Pew Financial Reform Project

Quantifying the Effects on Lending of Increased Capital Requirements

INTRODUCTION

There is a strong consensus that reform of the financial regulatory system must include significant increases in the capital requirements for banks. All else equal, this should make the banks safer by providing a greater cushion to survive the mistakes and accidents from which they inevitably suffer. Higher capital requirements should also discourage transactions of lower economic value by creating a higher hurdle rate, since the extra units of capital need to be paid for by additional expected return. Some of the regrettable transactions that seemed attractive during the bubble might not have been undertaken at a higher hurdle rate.

Unfortunately, higher capital requirements are not free. At the margin, the increased hurdle rates are likely to: make it harder for businesses and individuals to obtain loans, raise the cost of loans, lower the interest rates offered to depositors and other suppliers of funds, and reduce the market value of the common stock of existing banks. One of the keys to determining the exact right size for an increase in minimum capital levels is to quantify these effects.

SUMMARY

The analysis presented here strongly suggests that the U.S. banking industry could adjust to higher capital requirements on loans through a combination of actions that would not wreak havoc on the system. Not surprisingly, the adjustments would need to come from a set of actions, since the rebalancing appears tough to achieve with any single move. Fortunately, the banks do have a variety of levers to pull which should allow them to make the transition.

These findings imply that there would likely be relatively small changes in loan volumes by U.S. banks as a result of higher capital requirements on loans retained on the banks’ balance sheets. The various actions required to restore an acceptable return on common equity appear unlikely to be large enough,even in the aggregate, to significantly discourage customers from borrowing or move them to other credit suppliers in a major way.

These findings may seem counterintuitive given the large percentage increase in required common equity devoted to lending considered here and the strong focus of bank managements on rationing that common equity. Three points may help clarify the results. First, banks are highly levered institutions - the great bulk of the funding for a loan comes from deposits and debt. Even though common equity is expensive, it accounts for less than a fifth of the cost of a typical loan. Second, higher equity levels reduce the risk of a bank and therefore lower the returns demanded by debt and equity investors, reducing the cost of each dollar of debt or equity supporting the loans. Third, as shown in detail below, reasonable actions by the banks can restore returns on equity to levels that are attractive to investors. Thus, there should be the ability for banks over time to raise new equity sufficient to maintain their loan volumes. It is true that large amounts of capital would need to be raised, but this appears quite feasible given a reasonable phase-in of the new rules. A four percentage point increase in the level of common equity as a percentage of the roughly $7.5 trillion of loans in the U.S. banking system would require about $300 billion of new equity. This would represent approximately a 20% increase in the existing $1.4 trillion of equity. Put another way, this could be obtained by retaining roughly two years worth of the system’s earnings, assuming even a 10% ROE for the banks as a whole. In practice, a mixture of capital raising and earnings retention would likely provide the needed capital.

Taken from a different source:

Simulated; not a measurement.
{"material": "ZrSi on InGaAs₂(001)", "family": "semiconductors under one contact", "design": {"semiconductor": "InGaAs2", "face": "(001)", "contact": "ZrSi"}, "name": "ZrSi on InGaAs₂(001)", "semiconductor": "InGaAs2", "semiconductor_face": "(001)", "contact": "ZrSi", "contact_structure": "FeB type", "contact_space_group": "Pnma", "spin": "none, so any magnetic order is left out", "terminating_element": null, "segregated_element": null, "method": "Periodic cells of alternating semiconductor and contact, each with two interfaces and its own orientation of the contact, which takes the strain. The learned potential PET-MAD chose each cell's endings and arrangement. Our DFT code then relaxed all but the semiconductor's middle in r²SCAN (PAW, 480 eV). A barrier joins r²SCAN's Fermi level to the bulk's HSE06 band edges through the electrostatic potential in that middle, with spin–orbit coupling in the valence edge. It and the interface energy are means of the cell's two interfaces. The interface energy is against the bulk semiconductor and the strained contact, whose strain energy is the learned potential's, at the chemical potentials given, which are in the middle of any range that is left free, and against the pure element for any added atoms. That with no reservoir has each cell at the potentials that favour it least, of those that the two crystals allow with the difference between the two mixed elements held as given. A relaxation has settled once its forces are under 0.12 eV/Å and the next step promises under 0.03 eV, or once they are under 0.35 eV/Å and two steps have gained under 0.03 eV.", "check_against_measurements": {"summary": "The calculated electron barriers were compared with 84 published values, for cleanly laid metals and a few silicides on 16 semiconductors, and their difference between two semiconductors under one contact was 0.42 eV off (root mean square), or 0.38 eV without two partly finished cases. Diamond, SiC, GaN and ZnO were then set aside, as their barriers had been 0.6 to 1.2 eV off in separate checks of changing the contact, and on the other eleven it was 0.30 eV off, against 0.58 eV for predicting none, with barriers that were 0.16 eV too low on average, and nearly 0.4 eV on ZnS, ZnTe and CdTe. The difference between two contacts on one III–V crystal was worse than predicting none, and so was that between two nitrides or other such compounds on Si or Ge. On Ge, counting a later comparison, six of the seven contacts that were calculated under 0.35 eV measure 0.49 to 0.60. The ordered alloys, InAs, GaSb, AlSb, AlP, BP, BAs, BeTe, CdSe, the polar faces of CdS, compound contacts on any of these but Si and Ge, hole barriers, interface energies and the effect of changing the face are unchecked.", "properties": {"electron barrier": {"bar": "missed, with an error in a change of 0.42 eV, against a bar of 0.40 and 1.50 for predicting no change, once two partly finished cases are counted", "least_change_taken_as_resolved": "0.45 eV"}}, "failed": {"a barrier's change between two contacts on one III–V crystal": "an error in a change of 0.22 eV, against a bar of 0.40 and 0.17 for predicting no change", "a barrier's change between two nitrides or other such compounds on Si or Ge": "an error in a change of 0.36 eV, against a bar of 0.40 and 0.26 for predicting no change"}}, "notes": ["arsenic's chemical potential is against its layers as r²SCAN relaxed them, which lie much further apart than in grey arsenic", "every interface is clean and at 0 K; the search lets the outer 3 to 4 Å of each crystal mix, which for a reactive metal can take up most or all of the contact, as that may be only 11 Å thick", "the search is short and can miss the lowest arrangement, and the barriers have no image lowering or band bending", "the k-mesh is shifted to leave out the zone's centre, so states at a band's very edge aren't sampled; a negative barrier means that the Fermi level lies in the band, and its size is rough", "VASP supplied the band edges' small steps from the k-mesh to the true extrema, and the spin–orbit shift", "the two mixed elements' chemical potentials differ as the energies of formation of InAs and GaAs do, or as nearly as the contact allows", "InGaAs₂ is an ordered crystal, which stands for the alloy with equal parts"], "caution": "Some of these results are doubtful; see the notes after them.", "electron_barrier_eV": -0.14, "hole_barrier_eV": 0.66, "hse06_band_gap_eV": 0.52, "interface_energy_J_per_m2": 0.46, "interface_energy_with_no_reservoir_J_per_m2": 1.61, "values_are": "means over the cells", "cells_without_a_result": 0, "barrier_standard_error_eV": 0.1, "barrier_standard_error_is": "from the 0.14 eV by which such a contact's cells usually scatter", "chemical_potentials_against_the_elements_eV": {"In": -0.36, "Ga": -0.49, "As": -0.36, "Zr": -0.99, "Si": -0.99}, "cells": [{"contact_face": "(100)", "contact_strains_percent": [4.8, -2.0], "area_angstrom2": 103.5, "formula": "As54Ga24In24Si30Zr42", "electron_barrier_eV": -0.07, "hole_barrier_eV": 0.59, "interface_energy_J_per_m2": 0.55, "rough_electron_barriers_at_the_semiconductors_upper_and_lower_faces_from_the_field_in_its_middle_eV": [0.0, -0.13], "k_mesh": [4, 2, 1], "largest_force_eV_per_angstrom": 0.087, "relaxation_settled": true, "thickest_mixed_layer_angstrom": 2.5, "contact_atoms": 72, "contact_atoms_over_3.6_angstrom_from_the_semiconductors": 48, "structure_from_the_learned_potential": {"lattice_angstrom": [[4.154, 8.308, 0.0], [-8.308, 8.308, 0.0], [0.439, -5.144, 38.124]], "species": ["Si", "Si", "Si", "Si", "Si", "Si", "Si", "Si", "Si", "Si", "Zr", "Zr", "Zr", "Zr", "Zr", "Zr", "Zr", "Zr", "Zr", "Zr", "As", "As", "As", "As", "As", "As", "Zr", "In", "In", "Zr", "In", "In", "In", "In", "As", "As", "As", "As", "As", "As", "Ga", "Ga", "Ga", "Ga", "Ga", "Ga", "As", "As", "As", "As", "As", "As", "In", "In", "In", "In", "In", "In", "As", "As", "As", "As", "As", "As", "Ga", "Ga", "Ga", "Ga", "Ga", "Ga", "As", "As", "As", "As", "As", "As", "In",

A forthcoming paper will examine the extent to which competitive pressures from other financial intermediaries and classes of investors would change these conclusions. However, the fuller competitive analysis is unlikely to alter the conclusion that the volume and pricing of bank lending would not be affected in a large way. The required adjustments to restore an acceptable return on equity are simply too small, in the author’s opinion, to create a large degree of change.